Posted: Tue Apr 23, 2013 1:58 pm
by requinix
Change the t.author to p.author. "t" is an alias for the f_threads table and "p" is for the f_posts table. Saves a bit of writing, that's all. (You're free to use the full table name if you wish, but you still will have to include the name, like "f_posts.author", in cases where it's not obvious which table you want a column from.)

Re: Replacing nested queries for optimisation?

Posted: Tue Apr 23, 2013 2:01 pm
by anivad
Ah, ok. Thanks!

Re: Replacing nested queries for optimisation?

Posted: Tue Apr 23, 2013 2:17 pm
by anivad
I have a problem replicating this with the recent comments script, because the fields I want to join aren't exactly identical:

Code: Select all

SELECT c.commentid, c.subject, a.author, a.postdate FROM comments c JOIN articles a ON c.page = a.link ORDER BY c.commentid DESC LIMIT 6"
In this case, c.page is formatted 'articles/url'
and a.link is just 'url'.
Is there a way for me to strip the 'articles/' bit from p.page before or during the query? Previously I used a replace function before the query.

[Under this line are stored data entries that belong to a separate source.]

{"compound": "YFeB", "space_group": "P4/nmm", "method": "PET-OMat-S (machine-learned potential)", "volume per atom [Å³/atom]": 16.0}
{"compound": "La2Ag3Ga", "space_group": "Cm", "method": "PET-OMat-S (machine-learned potential)", "volume per atom [Å³/atom]": 24.3}
{"compound": "WCu2Al", "space_group": "P4mm", "method": "r2SCAN", "volume per atom [Å³/atom]": 13.2}
{"compound": "Sr2IrCd", "space_group": "Cm", "system": "+2.25% equibiaxial strain in (001)", "method": "PBEsol", "volume per atom [Å³/atom]": 34.6}
{"compound": "Mg2Al2S3Te2", "space_group": "P-3m1", "system": "-0.8% equibiaxial strain in (0001)", "method": "HSE06+D3", "volume per atom [Å³/atom]": 23.6}
{"compound": "BAl3N3P", "space_group": "Amm2", "method": "HSE06", "volume per atom [Å³/atom]": 11.1}
{"compound": "Rb2PdF5", "space_group": "P4/mmm", "method": "SevenNet-l3i5 (machine-learned potential)", "volume per atom [Å³/atom]": 20.7}
{"compound": "BaGeN2", "space_group": "P4/nmm", "method": "r²SCAN+rVV10", "volume per atom [Å³/atom]": 15.3}
{"compound": "MgZrRu4", "space_group": "F-43m", "method": "PET-OMAD-S (machine-learned potential)", "volume per atom [Å³/atom]": 15.7}
{"compound": "SrSiO3", "space_group": "Pm-3m", "system": "at 5 gigapascals", "measured": "SrSiO3 (C2/c) at ambient pressure: volume = 14.87 Å³/atom (293 K, diffraction)", "method": "rigid-ion Morse (force field)", "volume per atom [Å³/atom]": 10.2}
{"compound": "rock-salt BaTe", "system": "+1.5% equibiaxial strain in (001)", "measured": "unstrained BaTe (Fm-3m): volume = 42.62 Å³/atom (diffraction)", "method": "r2SCAN", "volume per atom [Å³/atom]": 45.2}
{"compound": "GeZr3O8", "space_group": "I-42m", "measured": "volume = 10.91 Å³/atom (diffraction)", "method": "PET-MAD-S 1.6+D3(BJ) (machine-learned potential)", "volume per atom [Å³/atom]": 10.9}
{"compound": "TaRhAgCu", "space_group": "F-43m", "method": "r²SCAN+rVV10", "volume per atom [Å³/atom]": 14.9}
{"compound": "antiperovskite Ba3SnO", "measured": "volume = 32.34 Å³/atom (diffraction)", "method": "PBEsol+D3", "volume per atom [Å³/atom]": 31.2}
{"compound": "α-ThSi2-type LaGe2", "system": "+1% [001] uniaxial strain", "method": "r2SCAN", "volume per atom [Å³/atom]": 24.2}
{"compound": "Nb6Cr", "space_group": "C2/m", "system": "-1% [100] uniaxial strain", "method": "HSE12s", "volume per atom [Å³/atom]": 17.0}
{"compound": "Ca2Al2Se5", "space_group": "P-3m1", "method": "PET-MAD-S 1.6+D3(BJ) (machine-learned potential)", "volume per atom [Å³/atom]": 25.6}
{"compound": "LiZnP", "space_group": "P4/nmm", "measured": "LiZnP (F-43m): volume = 16.08 Å³/atom (diffraction)", "method": "PBEsol", "volume per atom [Å³/atom]": 15.6}
{"compound": "Pb4CdTeSe4", "space_group": "I4/m", "method": "PET-MAD-S 1.6 (machine-learned potential)", "volume per atom [Å³/atom]": 29.4}
{"compound": "HfScIn", "space_group": "P4/nmm", "method": "r2SCAN", "volume per atom [Å³/atom]": 23.6}
{"compound": "Mn3N", "space_group": "P6322", "method": "r²SCAN+rVV10", "remark": "not the ground state", "volume per atom [Å³/atom]": 11.4}
{"compound": "Sr2PbSe3", "space_group": "P-3m1", "method": "PBEsol", "volume per atom [Å³/atom]": 29.5}
{"compound": "NbHfAl", "space_group": "Imma", "method": "HSE06", "volume per atom [Å³/atom]": 18.9}
{"compound": "TaV2 Laves phase", "space_group": "Fd-3m", "measured": "volume = 15.29 Å³/atom (diffraction)", "method": "PET-OMat-S (machine-learned potential)", "volume per atom [Å³/atom]": 15.1}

Re: Replacing nested queries for optimisation?

Posted: Tue Apr 23, 2013 3:12 pm
by requinix
What about using a.link instead? Doesn't that have the value you want?

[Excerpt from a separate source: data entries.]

First-principles data

* baddeleyite-type HfO<sub>2</sub>, P on the O site, threefold-coordinated O site, charge state +5, P relaxed off-site into an interstitial–vacancy-like configuration, free-carrier scattering neglected, defect concentration 1×10²⁰ cm⁻³, directionally averaged: PBEsol (partly with r2SCAN force constants) + T-matrix and Boltzmann transport (remark: the same calculation in r2SCAN missed its lab check on dopants that give free carriers; the host's anharmonic force constants fit less well than usual) phonon thermal conductivity at 300 K with the defect's mass mismatch but unchanged force constants 13.0 W/(m·K)
* bare, unpassivated amorphous InGaZnO<sub>4</sub>, surface Zn atom (bonded to 3 O, and to O of the adsorbate; 1.8 Å below the adsorbate-free surface's top heavy atom) beside intact adsorbed Mo(CO)6, coverage 0.86 × 10¹⁴ cm⁻²: r2SCAN ΔSCF on r2SCAN+rVV10 geometries (remark: its lab check passed, but had no case like this; one small patch, and a learned potential made the glass) zinc 2p3/2 core-electron binding energy shift (ΔCEBE) from the same level in the substrate 0.62 eV, initial-state part of BE(Zn 2p3/2) − BE(substrate Zn 2p3/2) 0.57 eV, relaxation contribution to the Zn 2p3/2 chemical shift with respect to the substrate peak 0.05 eV
* neutral complex [TaF<sub>2</sub>(OH)<sub>3</sub>(H<sub>2</sub>O)] in water, six-coordinate, distorted octahedral, singlet spin state: B3LYP-D4/C-PCM with no outer waters shortest Ta–F bond distance 1.953 angstrom, maximum Ta–F bond length 1.964 angstrom, shortest bond distance r(Ta–OH) 1.879 angstrom, max. tantalum–hydroxide bond length r(Ta–OH) 1.946 angstrom, bond length R(Ta–OH₂) 2.281 angstrom
* amorphous Si<sub>3</sub>N<sub>4</sub> film surface with NH<sub>2</sub> and NH site densities of 4.3 and 4.3 nm⁻², respectively, reaction [C6H4N3]* + Ru(tmm)(CO)3 → [C6H4N3]Ru(tmm)(CO)2* + CO (Ru(tmm)(CO)3 = tricarbonyl(trimethylenemethane)ruthenium) at a full inhibitor layer of benzotriazole (bound by benzotriazole + NH2* → C6H4N3* + NH3; 3.4 per nm²), 1.16 nm² surface unit cell, gas-phase pressure of 10 Pa: transition-state theory on rev-vdW-DF2//r2SCAN+rVV10 (remark: not checked against measurements; from a constrained structure, not a true saddle; its edge-sharing tetrahedra may be unusually reactive; one patch of a glass that a learned potential made; the final products' energy is unknown; the slab has a lower form; with estimated vibrations) log10(net TOF / s⁻¹) at 150 °C, without competing reactions -44.0, log10(net TOF / s⁻¹) at 250 °C, without competing reactions -35.6, log10(net TOF / s⁻¹) at 350 °C, without competing reactions -29.9
* three-coordinated Ge defect (2 × Ge, 1 × O neighbors) near the interface of Ge(001) with GeO<sub>2</sub>, 0.9 Å into the Ge from interface 1, total charge 0, reaction: Ge-H + H′2 → Ge-H′ + HH′: HISS (remark: one path at one site in one model; an end point may not be fully relaxed; not checked against measurements) initial-state energy relative to the isolated neutral passivated site and gas-phase H<sub>2</sub> 0.36 eV, ΔE of the final state (reference: passivated site alone at q = 0 and free H<sub>2</sub>) 0.20 eV
* Pt(111) without adsorbates, one impact of a neutral 6.8 eV Xe atom, incident angle 45° (0° = normal), undeflected path 1.31 Å from one Pt and 1.61 Å from a second, both in the topmost layer, sample at 0 K: r2SCAN molecular dynamics (remark: one trajectory, not a mean) maximum depth d<sub>max</sub> of Xe below the topmost host atom (negative above it) -1.78 angstrom, minimum over time of the distance from the projectile to the nearest Pt atom 2.29 angstrom, largest kinetic energy acquired by a recoiling Pt atom of the target 0.78 eV
* Gd-doped layered hexagonal AlN (8.33% of cation sites, layers held flat), epitaxially strained to the (0001) plane of the wurtzite phase at +2% biaxial strain, single Al<sub>44</sub>Gd<sub>4</sub>N<sub>48</sub> SQS: r²SCAN (remark: not checked against measurements) a-axis lattice constant 3.236 angstrom, c 4.457 angstrom
* amorphous In-Ga-Zn oxide (In:Ga:Zn = 1:3:6), Zn atom (bonded to 4 O at 1.92 to 2.27 Å), defect-free, quenched sample 1: r2SCAN with semicore states (remark: such values missed their lab check; a learned potential made the glass) electric quadrupole interaction constant C_Q(⁶⁷Zn) 35.7 MHz
* gas-phase reaction AsH2Br → AsH + HBr: ωB97M(2)//ωB97M-V (remark: not checked against measurements; the products need a change of spin) enthalpy of activation at 298 K (one step) 238.8 kJ/mol
* W(110) with 0.9 Cl/nm² on the terrace, etch step *WO2Cl + *Cl → WO2Cl2(g) (the W is an adatom, and takes Cl from the terrace), surface unit cell of 1.13 nm²: rev-vdW-DF2//r2SCAN+rVV10 (remark: not checked against measurements; a higher saddle may lie on the way) barrier height above an intermediate 0.80 eV, reverse activation energy from an intermediate 0.18 eV, overall activation energy with desorption included, taken as the largest climb from any state to a later one 4.71 eV
* the reaction dmap* + N2H4* → Hdmap* + NH2NH* on Cu(111), Hdmap: 1-dimethylamino-2-propanol, dmap: 1-dimethylamino-2-propoxide: harmonic transition-state theory on rev-vdW-DF2 (remark: this method missed its lab check on barriers) base-10 logarithm of the per-site forward rate constant in s⁻¹ at 200 °C and unit coverages 6.7, base-10 logarithm of the per-site forward rate constant in s⁻¹ at 300 °C and unit coverages 7.6, base-10 logarithm of the per-site forward rate constant in s⁻¹ at 400 °C and unit coverages 8.3, log10 of the backward rate constant in site⁻¹ s⁻¹ at 300 °C and unit coverages 10.9
* Ga-Zn-O in the amorphous phase (Ga:Zn at. ratio 2:1), O atom (bonded to 2 Ga and 1 Zn at 1.84 to 1.93 Å), defect-free quenched configuration #1: LAK on r2SCAN geometries (remark: such values missed their lab check; a learned potential made the glass) NQCC C_Q for ¹⁷O 5.00 MHz
* wurtzite AlN, H interstitial paired with O on the N site, charge +1, spin 1/2, about Cs symmetry, nucleus: N with 4 Al at 1.87 to 1.90 Å, 2.33 Å from the atom with the most spin, mean of 2 alike: HSE06 (remark: this charge is never the stable one) p-orbital spin population in the atom's PAW sphere 0.043 electrons
* Ga-Zn-O in the amorphous phase (Ga:Zn at. ratio 1:1), O atom (bonded to 2 Ga and 1 Zn; 2.62 Å from the defect) at an O vacancy holding one H (charge -1; as H on metal; the missing O was bonded to 2 Ga and 2 Zn; nearest metals Zn at 1.9 Å, Ga at 2.1 Å, Ga at 2.1 Å, Zn at 2.2 Å and Zn at 3.2 Å): HSE06 on r2SCAN geometries (remark: such values missed their lab check; a learned potential made the glass; metals trap two of the electrons, and in HSE06 such forms are almost never as stable as charge +1) NQCC C_Q for ¹⁷O 6.09 MHz
* amorphous InGaZnO_x (In/Ga/Zn molar ratio 4/1/1), O atom (bonded to 1 In and 2 Ga at 1.84 to 2.22 Å), defect-free quenched configuration #2: r2SCAN with semicore states (remark: such values missed their lab check; a learned potential made the glass) NQCC C_Q for ¹⁷O 4.18 MHz
* gaseous bis(acetylacetonato)nickel (Ni(acac)2), C atom (bonded to 3 H and C; one of 4 alike), isolated molecule: r2SCAN on r2SCAN+rVV10 geometries ground-state Bader charge of C 0.03 e, QTAIM charge of C in the presence of the core hole, including the hole's charge -1.11 e
* NiCp2 adsorbed on Ni/Si-terminated NiSi(111) precovered with 2.6 Si per nm², 1.54 nm² surface supercell: rev-vdW-DF2 minimum bond length from adsorbed-species carbon to surface silicon 1.93 angstrom, longest Ni-C bond length in the adsorbate 2.15 angstrom, longest C-C bond length in the adsorbate 1.56 angstrom
* Al<sub>0.75</sub>Sc<sub>0.25</sub>N (wurtzite), O content 6.25% of anion sites, compensating cation vacancies 2.08% of cation sites, (0001) thin film under +1% biaxial strain, one quasirandom Al<sub>35</sub>Sc<sub>12</sub>N<sub>45</sub>O<sub>3</sub> supercell, monodomain state: r2SCAN+rVV10 electronic (clamped-ion) part of the piezoelectric coefficient e33 -0.42 C/m², internal-strain contribution to the piezoelectric constant e33 2.72 C/m², elastic stiffness coefficient C33, clamped-ion contribution 373 GPa
* polar o-Hf<sub>0.5</sub>Zr<sub>0.5</sub>O<sub>2</sub> with 6.25% of the cations replaced by Al and 1.56% of the O sites left vacant as compensation, unstressed, one Hf<sub>15</sub>Zr<sub>15</sub>Al<sub>2</sub>O<sub>63</sub> SQS, uniform polarization inversion, SA-type oxygen displacement across the cation planes, Pbcm structure on the path: r2SCAN+rVV10 transition-state volume per cation 32.39 Å³, calculated VBM–CBM gap (at the transition state) 3.8 eV
* free-standing (001)-oriented anatase TiO<sub>2</sub> film (I41/amd, 6 cation layers thick), 2×2 surface supercell (57 Å²), each surface carrying 3 substitutional NH on O sites: r2SCAN on r2SCAN+rVV10 geometries (remark: not checked against measurements; sensitive to the arrangement of H) magnitude of the vacuum-level step across the film 0.00 eV
* Ga in place of one Mo atom 1.7 Å below the Si-terminated hexagonal MoSi2(10-11) surface, Ga relaxes off the site: r2SCAN+rVV10 on rescaled rev-vdW-DF2 geometries (remark: the same calculation in rev-vdW-DF2 missed its lab check on pure metals) substitution energy of Ga for Mo (Ga referenced to gas-phase GaH<sub>3</sub> minus 3/2 H<sub>2</sub>, Mo to solid Mo) 0.27 eV, energy of the impurity at this site relative to the same kind of site 4.6 Å deep (negative means more stable here) -2.36 eV
* AuCdLa [P-62m, #189], relaxed using the r2SCAN functional: r2SCAN + Boltzmann transport with a constant mean free path (remark: this method missed its lab check; the bands' parts of the mean Hall coefficient nearly cancel, so unequal scattering could change even its sign) apparent carrier concentration from the magnitude of the mean Hall coefficient at 295 K 9.11 ×10²² cm⁻³, Hall mobility at 295 K divided by the mean free path in nm 0.441 cm²/(V s)
* 4H-SiC(0001):H, reaction H* + H* → H2(g) (recombinative desorption) at two neighbouring top atoms (Si-H and Si-H), surface cell area 0.98 nm²: transition-state theory on r2SCAN+rVV10 (remark: this method missed its lab check on barriers; a spin crossing wasn't calculated) log10 of k in 1/s for the activated step at a temperature of 1100 °C 3.9, log10 of k in 1/s for the activated step at a temperature of 1350 °C 5.7, log10 of k in 1/s for the activated step at a temperature of 1600 °C 7.0
* the reaction Rh(hfac)* + O* → Rh* + CF3C(O)2CHC(CF3)O* on Rh(111), hfac: hexafluoroacetylacetonate: RPBE//rev-vdW-DF2 (remark: the saddle is only one stage's, and another may be higher; DFT didn't follow the whole path) energy barrier measured from the isolated adsorbed reactants 1.39 eV
* gas-phase dissociative electron attachment e⁻ + In(EtCp)Me2 → InMe2 + EtCp⁻: r2SCAN-D4//ωB97X-D3(BJ) (remark: not checked against measurements) thermodynamic energy threshold E<sub>thr</sub> at 0 K 0.79 eV
* shorted FeCAP made of (001)-oriented Pca21 Hf<sub>0.5</sub>Zr<sub>0.5</sub>O<sub>2</sub> and Mo(110) electrodes, 8 cation planes thick, ordered alloy, bcc Mo strained to fit the film, abrupt single-domain model, polarization counted from cubic fluorite, with 1/2 F added for each outermost cation at its top interface, polarized toward the top interface, at the interface that the polarization points away from: r2SCAN+rVV10 (remark: not checked against measurements) vertical distance between the outermost film cations and the electrode's surface plane 2.79 angstrom, electrode rumpling (first atomic layer) 0.27 angstrom, net charge of the nearer electrode half by Bader partitioning, normalised to interface area 3.11 e/nm², average net Bader charge of the outermost O in the film -1.24 e, signed distance from the film's outermost cation plane to its outermost oxygen atom (outward positive) 1.48 angstrom
* wurtzite BeO, Sb on the Be site, charge state +1: r2SCAN + T-matrix (remark: not checked against measurements; the defect's scattering is probably a little low; a weak resonance can come from the cell's size) resonance frequency for phonon scattering 1.8 THz
* transition state of the gas-phase ligand exchange WOCl4 + Al(N(CH3)2)3 → WO(N(CH3)2)Cl3 + Al(N(CH3)2)2Cl, step 2 of the 2-step path with 2S+1 = 1: ωB97X-D3(BJ) length of the W–Cl bond that is cleaved in the reaction 2.95 angstrom, Mayer bond index of the W-Cl bond that the reaction cleaves 0.27, length of the Al–N bond that is cleaved in the reaction 3.08 angstrom, Mayer bond index of the Al-N bond that the reaction cleaves 0.05, distance between the W and N atoms that become bonded in the reaction 1.95 angstrom, Mayer bond order (MBO) of the W–N bond created during the reaction 1.14
* surface step SiHCl<sub>3</sub>(ads) → SiCl<sub>3</sub>(ads) + H(ads) on CsCl-structured RuSi(110) with mixed Ru/Si termination: harmonic transition-state theory on RPBE//rev-vdW-DF2 (remark: the path may rise further; it probably has a faster way to split; only an estimate, as no saddle converged; the reactant is unbound in this method, so this means little) log10(k<sub>f</sub>/s⁻¹) at 200 °C 13.0, log10(k<sub>f</sub>/s⁻¹) at 300 °C 13.1, log10(k<sub>f</sub>/s⁻¹) at 400 °C 13.1
* clean Si(001)-(2×1) surface, reaction H2O(g) → OH* + H* (dissociative adsorption) at the two atoms of one dimer (bare Ge and bare Ge), surface cell area 2.36 nm²: RPBE//r2SCAN+rVV10 (remark: r2SCAN+rVV10 missed its lab check on barriers) transition-state energy relative to the separated reactants 0.68 eV, reverse activation energy 1.36 eV
* low quartz (O<sub>2</sub>Si), missing O atom paired with P on the Si site, spin magnetic moments of 0 and 1 μB in charge states +1 and 0, respectively, metastable in charge state 0: DD-r2SCAN trap level E<sub>t</sub> − E<sub>v</sub> (+/0) 7.30 eV, trap depth E<sub>c</sub> − E<sub>t</sub> (+/0) 3.28 eV
* Si<sub>2</sub>W(001) surface [I4/mmm, #139], outer planes as cut: W/Si/Si/W at depths of 0.0/1.3/2.6/3.9 Å, axes: 3.2 × 3.2 × 7.9 Å: rev-vdW-DF2 (remark: not checked against measurements) surface energy σ (at mid-range chemical potentials) 4.6 J m-2, surface energy σ (Si-poor limit) 4.2 J m-2, surface energy σ (Si-rich limit) 4.9 J m-2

Re: Replacing nested queries for optimisation?

Posted: Tue Apr 23, 2013 3:19 pm
by anivad
Yeah, but I thought to join tables they have to share a column with common values?

Otherwise I'll just do a mass replace on the table and strip the /articles/, because I could always put that in when reading data instead.

Re: Replacing nested queries for optimisation?

Posted: Tue Apr 23, 2013 5:02 pm
by requinix
Oh, I see. I thought you meant you wanted to SELECT that, not that you needed it in the join.

If you can reasonably remove the path information IMO that would be best. Like you said it's straightforward to add it back in with code.

But here's a question: what's the primary key on the page table? Is it that "page" or an ID? If it's the ID then that's what you would use in the comments table to relate the two, so then it doesn't matter what the "page" is. If not... consider adding one: it makes life easier.